I have tried a “language: en” model with LanguageModelFeaturizer, and it runs perfectly. Is it mean the LanguageModelFeaturizer doesn’t support “language: zh”?
Strange, that shouln’t happen. I’m wondering what is happening here.
Just to confirm, if you remove the LanguageModelFeaturizer component, does the error persist? I’m wondering if there’s a mismatch between the tokeniser and the language model.
Could you confirm the Rasa version here? Also the huggingface version?
rasa --version
pip freeze | grep huggingface
Related, I just merged a PR for spaCy. Soon, you should also be able to get pre-trained language models for chinese via spaCy tooling as well.
One thing to perhaps try out, could you try using these settings?
pipeline:
- name: LanguageModelFeaturizer
# Name of the language model to use
model_name: "bert"
# Pre-Trained weights to be loaded
model_weights: "rasa/LaBSE"
I’m mentioning this model because it is explicitly mentioned in our docs and the LaBSE model is trained for the multi-language base. One of the languages it was trained on is Chinese, so this might be an alternative to try.
Sorry for the late reply and I have tried your setting with LaBSE finally, but it gave me the same issue as the BERT model when training the component of DIETClassifier:
tensorflow.python.framework.errors_impl.InvalidArgumentError: All dimensions except 2 must match. Input 1 has shape [64 13 768] and doesn't match input 0
with shape [64 21 128].
[[node gradient_tape/ConcatOffset_1 (defined at C:\Users\p768l\AppData\Roaming\Python\Python38\site-packages\rasa\utils\tensorflow\models.py:157)
]] [Op:__inference_train_function_54635]
Function call stack:
train_function
And for your information, I can train and run the pipeline with both BERT and LaBSE if I replace the DIETClassifier with SklearnIntentClassifier and CRFEntityExtractor.
I’m now wondering if this is perhaps a bug that we should investigate. Is it possible for you to send me a minimum viable example of nlu.yml and config.yml that I might be able to run locally? If I can confirm the error I’ll gladly start a GitHub issue for it.
The error is originating from the concatenation of sequence features in DIET Classifier from two featurizers that differ in the number of tokens (batch size x tokens x embedding).
I am able to reproduce with a custom component that uses a tokenizer not in the NLU pipeline. There is likely a similar issue occurring between the Jieba Tokenizer and the tokenizer in the LanguageModelFeaturizer.
@p768lwy3, did using the spacy tokenizer resolve this issue?
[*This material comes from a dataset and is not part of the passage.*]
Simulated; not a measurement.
{"formula": "ZnMnSe2", "space_group": "R3m", "property": "altermagnetism and spin splitting", "method": {"name": "r²SCAN", "program": "dft", "known_error": "Its classing of a given order agreed with a second analysis for all 137 antiferromagnets in our tests, so it is as sure as the calculated order and structure."}, "notes": ["These values belong to the calculated collinear order, which may well not be the real one, and another order would have others.", "The remaining notes are on the crystal's structure and ground state.", "r²SCAN can choose the wrong magnetic order, or give one to a crystal that really has none."], "caution": "The crystal's structure or ground state is in some doubt; see the notes after the results.", "structure": {"cell": {"a": 4.052, "c": 20.132}, "sites": [["Zn", "3a", 0, 0, 0], ["Mn", "3a", 0, 0, 0.4994], ["Se", "3a", 0, 0, 0.3732], ["Se", "3a", 0, 0, 0.8779]], "relaxed_in": "r²SCAN", "starting_structure": "a calculated one from the Materials Project"}, "values": {"is_altermagnet": false, "largest_spin_moment_within_a_sphere_μB": 4.23}, "ground_state": {"method": "r²SCAN", "program": "dft", "energy_above_hull_meV_per_atom": 14, "magnetic_order": "antiferromagnetic"}, "notes_on_the_results": {"notes": ["In the calculated order, spins are opposed in 2/3 of the Mn–Mn pairs at 4.05 Å. The real crystal's pattern can be another.", "It isn't an altermagnet, since a translation takes one spin's atoms to the other's, which makes the two spins' bands the same at every k-point. None of the orders that were searched is one.", "The remaining notes are on the crystal's structure and ground state.", "A non-collinear magnetic order, of which none was calculated, is likely to be lower.", "In its magnetic order, a distortion shifts atoms by up to 0.02 Å, which is averaged out in the structure that is given.", "Without a U, the gap in r²SCAN of a compound with moments on an open d shell can be several times too narrow."]}}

I encountered the same problem when testing with cross-validation. The curious thing was that some models worked others didn’t. After a long time investigating I found the problem in my nlu data. We use automated scripts that read our excel files with the nlu data and write them in rasa nlu format and also label our entities in the process. For some reason the scripts sometimes introduce a space between the words that is not a whitespace. You will only see it when your IDE is set to show the white-spaces.
Maybe this helps when you are investigating.